In C++, is a "public unsigned int type" in base class, a faster alternative to dynamic_cast?

Question

In C++, "dynamic_cast" being slow is a known fact. I thought of following simple way of knowing the type of an object in a hierarchy. Could someone please explain if this could be slower than dynamic_cast? And if not, then why isn't it a common practice, given that speed is the worst drawback of C++ over C?

struct Base {
  unsigned m_type;
  Base(unsigned type): m_type(type) {}
  Base(): m_type(0) {}
};
struct Derived1: Base {
  Derived1(): Base(1) {}
  Derived1(int type): Base(type) {}
};
struct Derived2: Base {
  Derived2(): Base(2) {}
};
struct Derived3: Derived1 {
  Derived3(): Derived1(3) {}
};
void my_func(Base * p) {
  if (p - > m_type == 0) {} 
  else if (p - > m_type == 1) {} 
  else if (p - > m_type == 2) {} 
  else if (p - > m_type == 3) {}
}

""dynamic_cast" being slow is a known fact" can you give some reference? Its completely new to me that `dynamic_cast` is known to be slow — 463035818_is_not_an_ai, Sep 25 '18 at 13:56
Profile it and find out. Normally dynamic cast is a design flaw though. You can normally refactor the code so you don't have to use it. — NathanOliver, Sep 25 '18 at 13:56
" speed is the worst drawback of C++ over C" yet another claim that I find rather surprising. Where did you get that from? — 463035818_is_not_an_ai, Sep 25 '18 at 13:57
Sigh... Its *"slowness"* is only an issue when people abuse it. The fact you think you need a home-brewed version is a strong indication your code could use some re-factoring to eliminate a bunch of casts. — StoryTeller - Unslander Monica, Sep 25 '18 at 13:57
It may be difficult to benchmark this. You need to be running optimized build however you need to make sure your code is not optimized out. And then this will be soo fast that you need to many calls to get an accurate timing. — drescherjm, Sep 25 '18 at 13:58
btw there is no public static enum in your code. I could agree with the "public", but its neither static nor an enum...I think I know what you mean, but imho putting it inside "" is not enough to avoid the confusion — 463035818_is_not_an_ai, Sep 25 '18 at 14:00
Why is it that this can't be implemented as a `virtual` function? — François Andrieux, Sep 25 '18 at 14:01
I'm voting to close this question as off-topic because any answer will very likely be very speculative. This is something that needs to be bench-marked, not asked about on SO. — StoryTeller - Unslander Monica, Sep 25 '18 at 14:03
https://stackoverflow.com/questions/4050901/performance-of-dynamic-cast — drescherjm, Sep 25 '18 at 14:03
"Knowing the type" is not the same as getting a pointer or reference to the derived type from a pointer or reference to the base type.
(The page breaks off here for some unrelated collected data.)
Relaxed structures from a DFT study of interstitial Ir at the 1/2⟨110⟩ 60° dislocation in Ir (Fm-3m)

They can include metastable forms and reference structures, such as a clean host or a free molecule. Learned potentials proposed many of the starting structures, and made any amorphous part.

The defect in the dipole's cell (Ir631), relaxed in PBEsol with the first 423 atoms held:
631
Lattice="41.2196 0 -0.6772 1.2199 26.5685 0.7014 0 0 8.1259" pbc="T T T"
Ir 24.336 1.26 -0.314
Ir 30.854 3.17 -0.224
Ir 26.027 3.374 -0.24
Ir 32.51 5.323 -0.163
Ir 27.737 5.492 -0.171
Ir 22.82 5.698 -0.175
Ir 37.247 5.254 -0.142
Ir 34.148 7.5 -0.118
Ir 38.822 7.468 -0.115
Ir 29.502 7.641 -0.119
Ir 24.94 7.872 -0.109
Ir 20.484 8.04 -0.073
Ir 35.735 9.694 -0.085
Ir 40.367 9.702 -0.11
Ir 31.114 9.81 -0.072
Ir 26.536 10.019 -0.053
Ir 16.011 7.983 0.024
Ir 21.998 10.23 -0.01
Ir 28.119 12.183 -0.007
Ir 23.564 12.403 0.025
Ir 29.71 14.351 0.036
Ir 17.475 10.246 0.074
Ir 19.005 12.484 0.07
Ir 25.146 14.57 0.064
Ir 15.953 14.682 0.139
Ir 20.551 14.695 0.09
Ir 26.728 16.74 0.107
Ir 22.118 16.889 0.12
Ir 12.946 10.178 0.213
Ir 14.444 12.432 0.158
Ir 11.351 14.57 0.23
Ir 23.715 19.074 0.159
Ir 25.382 21.24 0.206
Ir 11.497 7.925 0.259
Ir 9.859 12.287 0.304
Ir 27.056 23.379 0.269
Ir 28.732 25.497 0.338
Ir 23.893 25.694 0.313
Ir 8.376 9.992 0.387
Ir 5.27 12.09 0.448
Ir 6.76 14.384 0.36
Ir 2.274 7.549 0.544
Ir 6.922 7.704 0.468
Ir 3.773 9.811 0.503
Ir 3.997 3.19 0.607
Ir 0.762 5.301 0.563
Ir 5.506 5.436 0.586
Ir 7.292 1.122 0.678
Ir 8.803 3.365 0.669
Ir 10.305 5.602 0.677
Ir 12.145 1.304 0.775
Ir 17.028 1.386 0.948
Ir 13.699 3.519 0.879
Ir 21.9 1.357 1.022
Ir 18.641 3.585 1.041
Ir 26.766 1.15 1.052
Ir 28.447 3.265 1.122
Ir 23.597 3.489 1.104
Ir 15.245 5.711 1.092
Ir 34.88 5.274 1.2
Ir 39.614 5.263 1.228
Ir 30.131 5.398 1.186
Ir 25.317 5.599 1.183
Ir 20.22 5.746 1.175
Ir 36.484 7.469 1.239
Ir 41.159 7.496 1.235
Ir 31.819 7.558 1.235
Ir 27.206 7.746 1.238
Ir 18.258 8.008 1.315
Ir 22.705 7.995 1.259
Ir 33.421 9.737 1.276
Ir 38.051 9.682 1.26
Ir 28.818 9.905 1.289
Ir 24.265 10.141 1.319
Ir 30.401 12.073 1.334
Ir 19.733 10.259 1.379
Ir 25.842 12.299 1.363
Ir 21.284 12.469 1.398
Ir 27.432 14.466 1.405
Ir 22.851 14.649 1.43
Ir 13.752 7.978 1.495
Ir 15.216 10.219 1.49
Ir 16.726 12.467 1.462
Ir 13.652 14.636 1.533
Ir 18.251 14.704 1.465
Ir 24.428 16.827 1.468
Ir 15.171 16.891 1.512
Ir 19.802 16.921 1.481
Ir 12.038 19.034 1.535
Ir 26.037 19 1.513
Ir 16.707 19.131 1.51
Ir 21.382 19.122 1.511
Ir 8.789 21.141 1.481
Ir 13.537 21.285 1.504
Ir 18.272 21.353 1.531
Ir 10.291 23.387 1.456
Ir 15.081 23.522 1.514
Ir 11.82 25.629 1.454
Ir 12.154 12.372 1.579
Ir 9.054 14.484 1.645
Ir 10.546 16.768 1.584
Ir 23.007 21.306 1.554
Ir 24.653 23.467 1.613
Ir 19.867 23.557 1.579
Ir 16.652 25.742 1.564
Ir 21.483 25.749 1.647
Ir 9.222 7.81 1.74
Ir 10.664 10.097 1.656
Ir 7.565 12.187 1.735
Ir 26.309 25.604 1.682
Ir 6.079 9.893 1.807
Ir 3.131 5.362 1.928
Ir 4.603 7.618 1.871
Ir 1.461 9.747 1.895
Ir 4.875 1.031 1.997
Ir 6.399 3.274 1.99
Ir 7.892 5.521 1.958
Ir 9.719 1.218 2.072
Ir 11.224 3.461 2.081
Ir 14.583 1.353 2.225
Ir 19.468 1.397 2.347
Ir 16.165 3.555 2.34
Ir 12.782 5.647 2.277
Ir 24.336 1.26 2.395
Ir 21.138 3.581 2.435
Ir 30.854 3.17 2.485
Ir 26.027 3.374 2.469
Ir 32.51 5.323 2.546
Ir 27.737 5.492 2.538
Ir 17.706 5.741 2.507
Ir 22.82 5.698 2.534
Ir 37.247 5.254 2.567
Ir 34.148 7.5 2.59
Ir 38.822 7.468 2.594
Ir 29.502 7.641 2.589
Ir 24.94 7.872 2.6
Ir 20.484 8.04 2.636
Ir 35.735 9.694 2.624
Ir 40.367 9.702 2.598
Ir 31.114 9.81 2.636
Ir 16.011 7.983 2.732
Ir 26.536 10.019 2.656
Ir 21.998 10.23 2.698
Ir 28.119 12.183 2.702
Ir 23.564 12.403 2.733
Ir 29.71 14.351 2.745
Ir 17.475 10.246 2.783
Ir 19.005 12.484 2.778
Ir 25.146 14.57 2.772
Ir 15.953 14.682 2.848
Ir 20.551 14.695 2.799
Ir 26.728 16.74 2.816
Ir 17.486 16.921 2.847
Ir 22.118 16.889 2.828
Ir 11.166 21.22 2.848
Ir 7.888 23.301 2.78
Ir 12.688 23.464 2.837
Ir 9.407 25.544 2.772
Ir 12.946 10.178 2.922
Ir 14.444 12.432 2.867
Ir 11.351 14.57 2.938
Ir 12.857 16.839 2.896
Ir 9.711 18.96 2.923
Ir 14.371 19.093 2.871
Ir 19.045 19.142 2.863
Ir 23.715 19.074 2.867
Ir 25.382 21.24 2.915
Ir 15.905 21.333 2.87
Ir 20.639 21.343 2.898
Ir 17.475 23.554 2.904
Ir 14.233 25.7 2.857
Ir 11.497 7.925 2.968
Ir 9.859 12.287 3.013
Ir 8.244 16.68 2.993
Ir 27.056 23.379 2.977
Ir 22.258 23.529 2.953
Ir 28.732 25.497 3.046
Ir 23.893 25.694 3.022
Ir 19.07 25.762 2.969
Ir 8.376 9.992 3.096
Ir 6.76 14.384 3.069
Ir 6.922 7.704 3.177
Ir 3.773 9.811 3.212
Ir 5.27 12.09 3.156
Ir 3.997 3.19 3.316
Ir 0.762 5.301 3.272
Ir 5.506 5.436 3.295
Ir 2.274 7.549 3.253
Ir 7.292 1.122 3.386
Ir 8.803 3.365 3.377
Ir 10.305 5.602 3.386
Ir 12.145 1.304 3.484
Ir 13.699 3.519 3.587
Ir 17.028 1.386 3.657
Ir 21.9 1.357 3.731
Ir 18.641 3.585 3.749
Ir 26.766 1.15 3.761
Ir 28.447 3.265 3.831
Ir 23.597 3.489 3.813
Ir 15.245 5.711 3.801
Ir 34.88 5.274 3.908
Ir 39.614 5.263 3.937
Ir 30.131 5.398 3.894
Ir 25.317 5.599 3.892
Ir 20.22 5.746 3.883
Ir 36.484 7.469 3.947
Ir 41.159 7.496 3.944
Ir 31.819 7.558 3.943
Ir 27.206 7.746 3.947
Ir 18.258 8.008 4.023
Ir 22.705 7.995 3.968
Ir 33.421 9.737 3.985
Ir 38.051 9.682 3.968
Ir 28.818 9.905 3.998
Ir 24.265 10.141 4.028
Ir 30.401 12.073 4.043
Ir 19.733 10.259 4.088
Ir 25.842 12.299 4.071
Ir 21.284 12.469 4.106
Ir 27.432 14.466 4.114
Ir 22.851 14.649 4.139
Ir 13.752 7.978 4.203
Ir 15.216 10.219 4.199
Ir 16.726 12.467 4.17
Ir 13.652 14.636 4.241
Ir 18.251 14.704 4.174
Ir 24.428 16.827 4.177
Ir 15.171 16.891 4.221
Ir 19.802 16.921 4.19
Ir 12.038 19.034 4.244
Ir 26.037 19 4.222
Ir 16.707 19.132 4.218
Ir 21.382 19.122 4.219
Ir 8.789 21.141 4.19
Ir 13.537 21.285 4.213
Ir 18.272 21.353 4.239
Ir 10.291 23.387 4.164
Ir 15.081 23.522 4.222
Ir 11.82 25.629 4.163
Ir 12.154 12.372 4.288
Ir 10.546 16.768 4.292
Ir 23.007 21.306 4.263
Ir 24.653 23.467 4.322
Ir 19.867 23.557 4.287
Ir 16.652 25.742 4.273
Ir 9.222 7.81 4.449
Ir 10.664 10.097 4.365
Ir 7.565 12.187 4.444
Ir 9.054 14.484 4.353
Ir 26.309 25.604 4.39
Ir 21.483 25.749 4.355
Ir 6.079 9.893 4.516
Ir 3.131 5.362 4.637
Ir 4.603 7.618 4.579
Ir 1.461 9.747 4.604
Ir 4.875 1.031 4.705
Ir 6.399 3.274 4.699
Ir 7.892 5.521 4.667
Ir 9.719 1.218 4.78
Ir 11.224 3.461 4.79
Ir 14.583 1.353 4.933
Ir 16.165 3.555 5.048
Ir 12.782 5.647 4.985
Ir 24.336 1.26 5.103
Ir 19.468 1.397 5.056
Ir 21.138 3.581 5.144
Ir 30.854 3.17 5.194
Ir 26.027 3.374 5.178
Ir 27.737 5.492 5.246
Ir 17.706 5.741 5.216
Ir 22.82 5.698 5.243
Ir 32.51 5.323 5.254
Ir 37.247 5.254 5.275
Ir 34.148 7.5 5.299
Ir 38.822 7.468 5.302
Ir 29.502 7.641 5.298
Ir 24.94 7.872 5.308
Ir 20.484 8.04 5.344
Ir 35.735 9.694 5.333
Ir 40.367 9.702 5.307
Ir 31.114 9.81 5.345
Ir 16.011 7.983 5.441
Ir 26.536 10.019 5.365
Ir 21.998 10.23 5.407
Ir 28.119 12.183 5.411
Ir 23.564 12.403 5.442
Ir 17.475 10.246 5.492
Ir 19.005 12.484 5.487
Ir 29.71 14.351 5.454
Ir 25.146 14.57 5.481
Ir 20.551 14.695 5.508
Ir 26.728 16.74 5.525
Ir 22.118 16.889 5.537
Ir 7.888 23.301 5.489
Ir 12.688 23.464 5.546
Ir 9.407 25.544 5.481
Ir 12.946 10.178 5.63
Ir 14.444 12.432 5.576
Ir 11.351 14.57 5.647
Ir 15.953 14.682 5.556
Ir 12.857 16.839 5.605
Ir 17.486 16.921 5.556
Ir 9.711 18.96 5.631
Ir 14.371 19.093 5.58
Ir 19.045 19.142 5.572
Ir 23.715 19.074 5.576
Ir 11.166 21.22 5.557
Ir 25.382 21.24 5.623
Ir 15.905 21.333 5.579
Ir 20.639 21.343 5.607
Ir 17.475 23.554 5.613
Ir 14.233 25.7 5.565
Ir 11.497 7.925 5.676
Ir 9.859 12.287 5.722
Ir 8.244 16.68 5.702
Ir 27.056 23.379 5.686
Ir 22.258 23.529 5.662
Ir 23.893 25.694 5.73
Ir 19.07 25.762 5.678
Ir 8.376 9.992 5.804
Ir 6.76 14.384 5.778
Ir 28.732 25.497 5.755
Ir 6.922 7.704 5.885
Ir 3.773 9.811 5.921
Ir 5.27 12.09 5.865
Ir 3.997 3.19 6.024
Ir 0.762 5.301 5.981
Ir 5.506 5.436 6.003
Ir 2.274 7.549 5.961
Ir 7.292 1.122 6.095
Ir 8.803 3.365 6.086
Ir 10.305 5.602 6.094
Ir 12.145 1.304 6.192
Ir 13.699 3.519 6.296
Ir 17.028 1.386 6.366
Ir 21.9 1.357 6.439
Ir 26.766 1.15 6.47
Ir 28.447 3.265 6.539
Ir 23.597 3.489 6.521
Ir 18.641 3.585 6.458
Ir 15.245 5.711 6.509
Ir 34.88 5.274 6.617
Ir 39.614 5.263 6.645
Ir 30.131 5.398 6.603
Ir 25.317 5.599 6.6
Ir 20.22 5.746 6.592
Ir 36.484 7.469 6.656
Ir 41.159 7.496 6.652
Ir 31.819 7.558 6.652
Ir 27.206 7.746 6.655
Ir 18.258 8.008 6.732
Ir 22.705 7.995 6.677
Ir 33.421 9.737 6.694
Ir 38.051 9.682 6.677
Ir 28.818 9.905 6.707
Ir 24.265 10.141 6.737
Ir 19.733 10.259 6.796
Ir 30.401 12.073 6.752
Ir 25.842 12.299 6.78
Ir 21.284 12.469 6.815
Ir 27.432 14.466 6.823
Ir 22.851 14.649 6.848
Ir 13.752 7.978 6.912
Ir 15.216 10.219 6.908
Ir 16.726 12.467 6.879
Ir 18.251 14.704 6.882
Ir 24.428 16.827 6.886
Ir 15.171 16.891 6.929
Ir 19.802 16.921 6.899
Ir 26.037 19 6.931
Ir 16.707 19.132 6.927
Ir 21.382 19.122 6.928
Ir 8.789 21.141 6.899
Ir 13.537 21.285 6.922
Ir 18.272 21.353 6.948
Ir 10.291 23.387 6.873
Ir 15.081 23.522 6.931
Ir 11.82 25.629 6.871
Ir 12.154 12.372 6.997
Ir 13.652 14.636 6.95
Ir 10.546 16.768 7.001
Ir 12.038 19.034 6.952
Ir 23.007 21.306 6.971
Ir 24.653 23.467 7.03
Ir 19.867 23.557 6.996
Ir 16.652 25.742 6.982
Ir 10.664 10.097 7.074
Ir 9.054 14.484 7.062
Ir 26.309 25.604 7.099
Ir 21.483 25.749 7.064
Ir 9.222 7.81 7.158
Ir 6.079 9.893 7.224
Ir 7.565 12.187 7.153
Ir 3.131 5.362 7.346
Ir 4.603 7.618 7.288
Ir 1.461 9.747 7.313
Ir 4.875 1.031 7.414
Ir 6.399 3.274 7.407
Ir 7.892 5.521 7.376
Ir 9.719 1.218 7.489
Ir 11.224 3.461 7.498
Ir 14.583 1.353 7.642
Ir 12.782 5.647 7.694
Ir 19.468 1.397 7.765
Ir 16.165 3.555 7.757
Ir 21.138 3.581 7.852
Ir 17.706 5.741 7.925
Ir 7.888 23.301 8.198
Ir 9.407 25.544 8.19
Ir 12.857 16.839 8.313
Ir 17.486 16.921 8.265
Ir 9.711 18.96 8.34
Ir 14.371 19.093 8.289
Ir 19.045 19.142 8.28
Ir 11.166 21.22 8.266
Ir 15.905 21.333 8.287
Ir 20.639 21.343 8.316
Ir 12.688 23.464 8.254
Ir 17.475 23.554 8.321
Ir 14.233 25.7 8.274
Ir 8.244 16.68 8.411
Ir 22.258 23.529 8.371
Ir 19.07 25.762 8.387
Ir 29.179 1.055 -0.289
Ir 34.017 0.856 -0.223
Ir 35.655 3.022 -0.155
Ir 40.329 16.333 -0.161
Ir 38.874 0.831 -0.085
Ir 40.433 3.07 -0.088
Ir 37.288 11.884 -0.085
Ir 38.826 14.075 -0.099
Ir 32.687 11.983 -0.042
Ir 34.257 14.153 -0.024
Ir 35.814 16.316 -0.03
Ir 31.288 16.518 0.059
Ir 32.881 18.68 0.096
Ir 28.339 18.896 0.148
Ir 34.524 20.801 0.153
Ir 30.012 21.051 0.213
Ir 37.012 23.076 0.337
Ir 31.833 23.192 0.273
Ir 33.545 25.304 0.365
Ir 0.678 11.94 0.524
Ir 2.185 14.199 0.457
Ir 2.478 0.969 0.647
Ir 38.586 25.17 0.606
Ir 41.96 23.082 0.749
Ir 40.644 20.817 0.939
Ir 31.6 0.953 1.084
Ir 36.847 20.654 1.071
Ir 36.45 0.789 1.21
Ir 38.039 3.027 1.238
Ir 33.26 3.09 1.158
Ir 39.597 11.887 1.237
Ir 41.114 14.143 1.192
Ir 39.53 18.508 1.205
Ir 34.983 11.916 1.292
Ir 36.534 14.085 1.294
Ir 38.063 16.287 1.259
Ir 31.981 14.244 1.359
Ir 33.553 16.409 1.375
Ir 29.016 16.631 1.442
Ir 35.14 18.57 1.379
Ir 5.525 23.231 1.449
Ir 2.205 25.314 1.384
Ir 7.013 25.464 1.4
Ir 30.627 18.792 1.485
Ir 7.391 18.868 1.597
Ir 32.333 20.946 1.557
Ir 4.131 20.977 1.552
Ir 27.696 21.148 1.563
Ir 34.267 23.088 1.625
Ir 29.425 23.285 1.625
Ir 5.946 16.586 1.678
Ir 2.811 18.686 1.694
Ir 31.131 25.409 1.703
Ir 2.976 12.008 1.839
Ir 4.471 14.293 1.761
Ir 1.386 16.399 1.782
Ir 36.026 25.169 1.757
Ir 0.066 0.895 1.984
Ir 1.604 3.128 1.961
Ir 39.469 23.05 1.953
Ir 40.986 25.229 2.035
Ir 29.179 1.055 2.42
Ir 41.778 18.58 2.424
Ir 34.028 0.853 2.476
Ir 40.331 16.319 2.538
Ir 38.849 0.811 2.631
Ir 35.656 3.026 2.556
Ir 40.422 3.06 2.622
Ir 37.289 11.882 2.622
Ir 38.824 14.085 2.595
Ir 37.336 18.501 2.649
Ir 32.687 11.981 2.668
Ir 34.254 14.153 2.683
Ir 35.807 16.315 2.682
Ir 31.293 16.521 2.768
Ir 32.907 18.682 2.801
Ir 38.588 20.827 2.836
Ir 3.143 23.158 2.802
Ir 4.606 25.385 2.754
Ir 28.34 18.899 2.855
Ir 1.816 20.897 2.92
Ir 34.758 20.854 2.867
Ir 6.468 21.055 2.878
Ir 30.035 21.051 2.911
Ir 5.088 18.782 2.996
Ir 36.728 22.91 3.033
Ir 31.836 23.192 2.977
Ir 3.659 16.495 3.082
Ir 33.565 25.303 3.074
Ir 0.678 11.941 3.232
Ir 2.183 14.21 3.164
Ir 38.486 25.094 3.32
Ir 2.474 0.965 3.356
Ir 41.914 23.072 3.437
Ir 40.904 20.686 3.703
Ir 31.601 0.957 3.789
Ir 36.443 0.781 3.922
Ir 38.036 3.024 3.949
Ir 33.26 3.091 3.867
Ir 39.596 11.892 3.943
Ir 41.114 14.137 3.898
Ir 39.542 18.508 3.886
Ir 34.983 11.916 4.002
Ir 36.536 14.084 3.999
Ir 38.069 16.261 3.969
Ir 31.981 14.247 4.068
Ir 33.558 16.418 4.087
Ir 29.015 16.631 4.149
Ir 35.141 18.603 4.133
Ir 2.195 25.304 4.093
Ir 7.018 25.465 4.108
Ir 30.627 18.789 4.183
Ir 32.343 20.946 4.243
Ir 5.532 23.233 4.156
Ir 7.39 18.868 4.306
Ir 4.127 20.983 4.257
Ir 27.695 21.149 4.269
Ir 34.28 23.084 4.342
Ir 29.442 23.288 4.332
Ir 5.944 16.587 4.387
Ir 2.811 18.69 4.405
Ir 31.139 25.411 4.409
Ir 2.976 12.012 4.547
Ir 4.47 14.296 4.47
Ir 1.383 16.403 4.498
Ir 36.012 25.175 4.482
Ir 36.884 20.718 4.616
Ir 0.038 0.869 4.694
Ir 1.597 3.119 4.668
Ir 40.936 25.172 4.738
Ir 39.48 22.804 4.771
Ir 29.179 1.055 5.129
Ir 34.028 0.851 5.184
Ir 40.333 16.321 5.248
Ir 41.763 18.604 5.158
Ir 38.844 0.797 5.333
Ir 35.652 3.033 5.263
Ir 40.422 3.059 5.327
Ir 37.288 11.881 5.331
Ir 38.832 14.071 5.301
Ir 32.686 11.979 5.377
Ir 34.257 14.153 5.39
Ir 35.812 16.304 5.391
Ir 37.369 18.401 5.369
Ir 31.286 16.519 5.474
Ir 32.882 18.688 5.513
Ir 3.153 23.159 5.507
Ir 4.614 25.388 5.46
Ir 28.34 18.896 5.562
Ir 34.56 20.814 5.635
Ir 30.01 21.045 5.604
Ir 6.463 21.057 5.588
Ir 5.089 18.781 5.704
Ir 1.861 20.884 5.711
Ir 31.831 23.192 5.686
Ir 3.657 16.496 5.793
Ir 36.688 22.962 5.81
Ir 33.549 25.304 5.78
Ir 0.677 11.94 5.94
Ir 2.18 14.211 5.876
Ir 38.466 25.063 6.006
Ir 2.477 0.969 6.061
Ir 41.977 23.08 6.149
Ir 40.676 20.802 6.337
Ir 31.6 0.957 6.498
Ir 36.442 0.768 6.626
Ir 33.261 3.088 6.573
Ir 41.113 14.136 6.614
Ir 39.536 18.496 6.605
Ir 38.035 3.024 6.654
Ir 34.983 11.915 6.71
Ir 39.595 11.893 6.655
Ir 36.539 14.084 6.709
Ir 38.078 16.241 6.681
Ir 31.983 14.25 6.776
Ir 33.549 16.403 6.792
Ir 35.115 18.55 6.81
Ir 2.206 25.311 6.797
Ir 7.019 25.465 6.818
Ir 29.014 16.63 6.859
Ir 30.619 18.791 6.898
Ir 38.106 20.885 6.909
Ir 5.53 23.236 6.866
Ir 7.392 18.867 7.013
Ir 32.277 20.933 6.958
Ir 4.163 20.973 6.994
Ir 27.705 21.148 6.978
Ir 29.428 23.285 7.042
Ir 5.945 16.586 7.096
Ir 2.804 18.699 7.116
Ir 34.259 23.075 7.065
Ir 31.132 25.409 7.12
Ir 4.469 14.295 7.177
Ir 1.38 16.407 7.209
Ir 35.953 25.184 7.189
Ir 2.976 12.008 7.253
Ir 0.069 0.896 7.399
Ir 1.604 3.128 7.376
Ir 41.005 25.228 7.44
Ir 39.595 22.95 7.481
Ir 41.753 18.611 7.872
Ir 37.36 18.502 7.994
Ir 3.139 23.162 8.214
Ir 4.609 25.387 8.169
Ir 6.482 21.053 8.3
Ir 5.089 18.784 8.412
Ir 1.796 20.904 8.362
Ir 3.658 16.495 8.499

So, yes, your version is undoubtedly faster, because it doesn't do as much. — Pete Becker, Sep 25 '18 at 14:04
there are two massive drawbacks of your appraoch, 1) if you make a typo then two classes have the same `m_type` 2) `m_type` isnt really static, but each instance has that member, for small classes this is a problem — 463035818_is_not_an_ai, Sep 25 '18 at 14:04
I have to say I completely disagree with the downvotes this question is getting. Now, it's true that OP's _suggestion_ is to be rejected, but OP's _question_ as such is fine IMO. — einpoklum, Sep 25 '18 at 14:09
dynamic_cast was slow 30 years ago when c++ compilers were new. This has not been true for 25 years. Nowadays the compiler generates very optimal code and I would be surprised if you could write a faster version manually. As a side note. The g++ compiler was slow as the cast operation was doing a class name string comparison at each level of class hierarchy as it tried to find the correct type record (this was fixed prior to version 3.0). — Martin York, Sep 25 '18 at 14:15
My question is will an extra 20ns (or similar) per usage cause your application a bottleneck? — drescherjm, Sep 25 '18 at 14:20
Normally you can delete your own questions. Not sure what happens if it is answered however. — drescherjm, Sep 25 '18 at 14:29
Actually I don't think its a bad question, even though some of the assumptions in the text are wrong. And @einpoklum gave a good answer. — drescherjm, Sep 25 '18 at 14:30
Yes, need to be careful with my words. Too assertive and subjective statements. May be just stick to more code and less words. Yes, I got the answer. Was grappling with this thought for many days! — Makarand Kokane, Sep 25 '18 at 14:33
@drescherjm "_Normally you can delete your own questions. Not sure what happens if it is answered however._" If the answer, on a question, contains an answer with positive score - one cannot delete the question. — Algirdas Preidžius, Sep 25 '18 at 14:37
Thanks, I was on one hand a little upset that the question would be deleted and on the other understanding the reason for deletion. — drescherjm, Sep 25 '18 at 15:02
Please do not delete the question. This is a reasonable question for someone new to C++ or with very outdated understanding of C+++, and had very good answers. — Eljay, Sep 25 '18 at 15:32
If you do know all the derived classes when you are writing the base class, it's possible that a variant would be a better choice: `std::variant` (or `boost::variant ` before C++17) — Justin, Sep 25 '18 at 16:14
@MakarandKokane: don't delete the question. Almost all the people wrong here. `dynamic_cast` is (still) slow. Much slower than comparing an `int` in the class. Not to mention, if you need a switch on a type, `m_type` based solution will be much-much faster (because m_type need to queried once, but `dynamic_cast` need to be executed for each type). — geza, Sep 25 '18 at 19:28

einpoklum · Answer 1 · 2018-09-25T14:16:36.063

Could someone please explain if this could be slower than dynamic_cast?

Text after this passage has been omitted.